When Kiri Nicholetts found herself with a batch of homemade mustard going spare after Christmas, she put up a sign in her Riverside window and began giving it away for free.
The friendly Miss Nicholetts, 28, who has lived in Wyndham Crescent, Riverside, for 10 months, is a freelance lighting technician for film and TV. Originally from Basingstoke, she has been cooking up festive gifts for her family for the past six years, starting when she was a skint student.
Her mustard recipe was put together from a few recipes online, but Miss Nicholetts overestimated how much mustard she would need and ended up with so much left over, she decided to give it away. She has put up two signs in her front window advertising the free mustard and anyone interested just has to knock on her door.
This mustard-diplomacy has helped her meet her neighbour and although Miss Nicholetts came up with her good-spirited plan to get rid of the 15 one ounce jars on December 23, there are still plenty left.
She said: “So I thought, ‘you know what, I’m just going to put up a sign and people can knock’. “It took a while for people to come round, maybe like two days or so. The guy that lives a couple of doors down came round with his kids for some, they were having a roast dinner.

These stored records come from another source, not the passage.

Computed values

Task: estimate the rev-vdW-DF2 result for an isolated Cl adatom on clean, distorted cubic TaN(100) (remark: the same calculation in r2SCAN+rVV10 missed its lab check on barriers; the saddle is unconfirmed; a soft, vacancy-free slab, unlike the real crystal).
Answer: hopping diffusion barrier along the second easiest direction 0.498 eV

Q: What does rev-vdW-DF2 give for a single Au adatom on Si(100)-(2×1):H (1 H per Si dimer atom) (remark: the same calculation in r2SCAN+rVV10 missed its lab check on barriers; it has partly or wholly broken a bond of the surface)?
A: The hopping diffusion barrier along the second easiest direction is 1.133 eV.

Q: What does PBEsol give for an isolated Mo adatom on Ta(110) whose top layer contains Bi at a fraction of 1/4 (remark: not checked against measurements; the adatom is metastable, as it's lower once it enters or rearranges the surface; it may sink or react before it hops; the adatom is partly embedded, or the surface buckles under it; probably depends on the cell's size; the added element's arrangement is assumed)?
A: The hopping diffusion barrier along the second easiest direction is 1.166 eV.

Task: estimate the PBEsol result for a single ruthenium adatom on copper (110) subjected to 3% in-plane biaxial compression (remark: not checked against measurements; the adatom is metastable, as it's lower once it enters or rearranges the surface).
Answer: hopping diffusion barrier along the second easiest direction 2.266 eV and energy barrier for the exchange mechanism with a surface atom 0.181 eV

Q: What does rev-vdW-DF2 give for a single molybdenum adatom on a bare GaN(101̄0) surface (remark: the same calculation in r2SCAN+rVV10 missed its lab check on barriers; the adatom is metastable, as it's lower once it enters or rearranges the surface; assumes that the spin changes freely along the path)?
A: The hopping diffusion barrier along the second easiest direction is 2.311 eV.

Q: What does HSE06//r2SCAN+rVV10 give for a single chlorine adatom on a bare AlN(101̄0) surface (remark: the same calculation in r2SCAN+rVV10 missed its lab check on barriers)?
A: The hopping diffusion barrier along the second easiest direction is 1.758 eV.

Task: estimate the PBEsol result for an isolated Al adatom on Al(111) with in-surface Co at a concentration of 1/4 ML (remark: not checked against measurements; the search for paths was incomplete; a lower route may have been missed; the adatom is partly embedded, or the surface buckles under it; probably depends on the cell's size; the clean slab's structure differs between functionals; the added element's arrangement is assumed).
Answer: hopping diffusion barrier along the second easiest direction 1.530 eV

Calculated properties

Calculations on Ge3TeSe2 (P-3m1) (temperature: 300) with Boltzmann equation in r2SCAN+rVV10 yield a mean width of the phonons, as a share of their frequency, in r2SCAN with dispersion forces at 300 K of 1.8 % and a share of the lattice thermal conductivity that is tunnelling between modes at 300 K by the Boltzmann equation in r2SCAN of 2.97 %.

“Every single person who has come round has been different to the last. We’ve had a couple of old ladies come round, and the postman wanted some the other day. Every different kind of person you could imagine, all of them local.

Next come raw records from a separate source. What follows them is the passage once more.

DFT results

rutile VO2 [No. 136] / optB86b-vdW+U / total magnetic moment per atom: 0.3 μB/atom
Fe7Al2 [P-3m1], +1.2% biaxial strain in the (0001) plane / GGA-PBEsol / total magnetic moment per atom: 1.6 μB/atom
cubic CoFeTiSi [No. 216], (001) biaxial strain, ε_∥ = +1.5%, ε_⊥ = 0 / vdW-DF / total magnetic moment per atom: 0.2 μB/atom [experiment: unstrained CoFeTiSi (F-43m): saturation moment per atom 0.3108 μB (magnetometry)]
tetragonal Pt3Cr2 [No. 139] / DFT-LDA (remark: doubtful) / total magnetic moment per atom: 0.0 μB/atom
Fe3Ni3SbAs2 [P-62m] / PBEsol+SOC (remark: not the ground state) / total magnetic moment per atom: 0.8 μB/atom
cubic FeMn2Si [No. 216] / DFT-LDA (remark: not the ground state; doubtful) / total magnetic moment per atom: 0.5 μB/atom
tetragonal Cu8Co [No. 139] / r²SCAN+rVV10 / total magnetic moment per atom: 0.2 μB/atom
GdCuMnGe2 [I-4m2] / N12 / total magnetic moment per atom: 2.0 μB/atom
α-TiBr3 / PBEsol+SOC / total magnetic moment per atom: 0.2 μB/atom
orthorhombic PtMn [No. 51] / HSEsol (remark: not the ground state; doubtful) / total magnetic moment per atom: 2.4 μB/atom
rhombohedral AuFeF6 [No. 148] / PBEsol+SOC / total magnetic moment per atom: 0.4 μB/atom
orthorhombic PtPd2MnO6 [No. 65], ε_biax = +1.5% in the (001) plane / WC / total magnetic moment per atom: 0.4 μB/atom
tetragonal Cu4Ti3 [No. 139], [001] axis strained uniaxially by -1% / HISS / total magnetic moment per atom: 0.1 μB/atom
CrC [Fm-3m], +0.8% biaxial strain in the (110) plane / SOGGA / total magnetic moment per atom: 0.4 μB/atom
rhombohedral Co3Ti [No. 166] / r²SCAN (remark: doubtful) / total magnetic moment per atom: 0.7 μB/atom
tetragonal Fe2Mn4GeSi [No. 115], at 4 GPa / GGA-PBEsol (remark: doubtful) / total magnetic moment per atom: 0.5 μB/atom
tetragonal Co2TaMg [No. 123], ε_biax = +0.8% in the (001) plane / DFT-LDA / total magnetic moment per atom: 0.1 μB/atom
rhombohedral VMgI4 [No. 166], [11-20] axis strained uniaxially by +3.6% / r²SCAN+SOC / total magnetic moment per atom: 0.5 μB/atom
monoclinic AgNi3 [No. 12] / DFT-LDA / total magnetic moment per atom: 0.4 μB/atom
MnCu8 [I4/mmm] / DFT-LDA (remark: not the ground state) / total magnetic moment per atom: 0.4 μB/atom
tetragonal FeLiBr4 [No. 82], lattice parameters set to LiFeCl4 values / r²SCAN / total magnetic moment per atom: 0.8 μB/atom
tetragonal Al3Rh2Mn [No. 123], ε_biax = -1.5% in the (001) plane / optB88-vdW / total magnetic moment per atom: 0.4 μB/atom
Ba2ZrMnO6 [Fm-3m] / SCAN (remark: not the ground state) / total magnetic moment per atom: 0.3 μB/atom
La3FeRu2Co6 [C2/m] / r²SCAN-L / total magnetic moment per atom: 0.8 μB/atom
trigonal VInCaF6 [No. 149], ε = -2.25% along [0001], all other strain components zero / GGA-PBEsol / total magnetic moment per atom: 0.2 μB/atom
NiIr7 [Fm-3m] / optB86b-vdW / total magnetic moment per atom: 0.3 μB/atom
cubic GaNiPdTi [No. 216], lattice parameters set to TiPdNiAl values / GGA-PBEsol / total magnetic moment per atom: 0.0 μB/atom
cubic Ni [No. 223] / r²SCAN+rVV10 / total magnetic moment per atom: 0.7 μB/atom [experiment: Ni (Fm-3m): saturation moment per atom 0.6 μB (bulk)]
hexagonal MoTi2Ta2P5 [No. 187] / LDA+SOC / total magnetic moment per atom: 0.0 μB/atom
chalcopyrite AgFeSe2 [I-42d] / PBEsol+SOC / total magnetic moment per atom: 0.0 μB/atom
tetragonal CoMoTiHf [No. 99] / r²SCAN+rVV10 / total magnetic moment per atom: 0.1 μB/atom
orthorhombic Mn2LiNaCs2Te4 [No. 21] / r²SCAN+rVV10 (remark: not the ground state) / total magnetic moment per atom: 1.0 μB/atom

“They’ve all probably seen it for a couple of days and worked up the courage to knock on the door. Everyone that comes looks a little bit sheepish and I have to say ‘I know, you want some free mustard, it’s fine’.

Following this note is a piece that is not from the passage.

When unstrained K2SiF6 (Fm-3m) is measured, the optical gap is 9.6 eV (powder, 7.3 K, exciton peak in synchrotron VUV luminescence excitation spectrum). r²SCAN+D3(BJ) predicts that cubic potassium fluorosilicate (Fm-3m, cubic) (+1.6% strain applied along the [001] axis) has a computed band gap of 8.09 eV.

GGA-PBEsol predicts that a Rb2SbCl6(111) slab (space group Fm-3m, No. 225) (slab thickness = 5.8 Å) has a WF of 5.22 eV.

“Because of my line of work, I usually do 12-14 hour days, six days a week. Socially you don’t end up meeting many people outside of the TV and film industry, so that was part of the reason for the sign. I thought ‘I might actually meet some new people doing this as well.’”
Miss Nicholetts handcrafted condiment comes in two flavours – garlic, honey and horseradish, and lemon, black pepper and white wine – and it keeps for about two months. A third blueberry and dark beer flavour did not turn out as tasty as the other two.
She said: “There was no saving it.”
Miss Nicholetts thinks that making things from scratch to giveaway pushes back against the instant gratification and consumer culture of modern times.
She said: “Since I’ve been making presents, everyone is so much happier with that than some perfume that doesn’t really mean anything. I don’t have to stress about going round all the shops at Christmas, it’s a win/win situation.”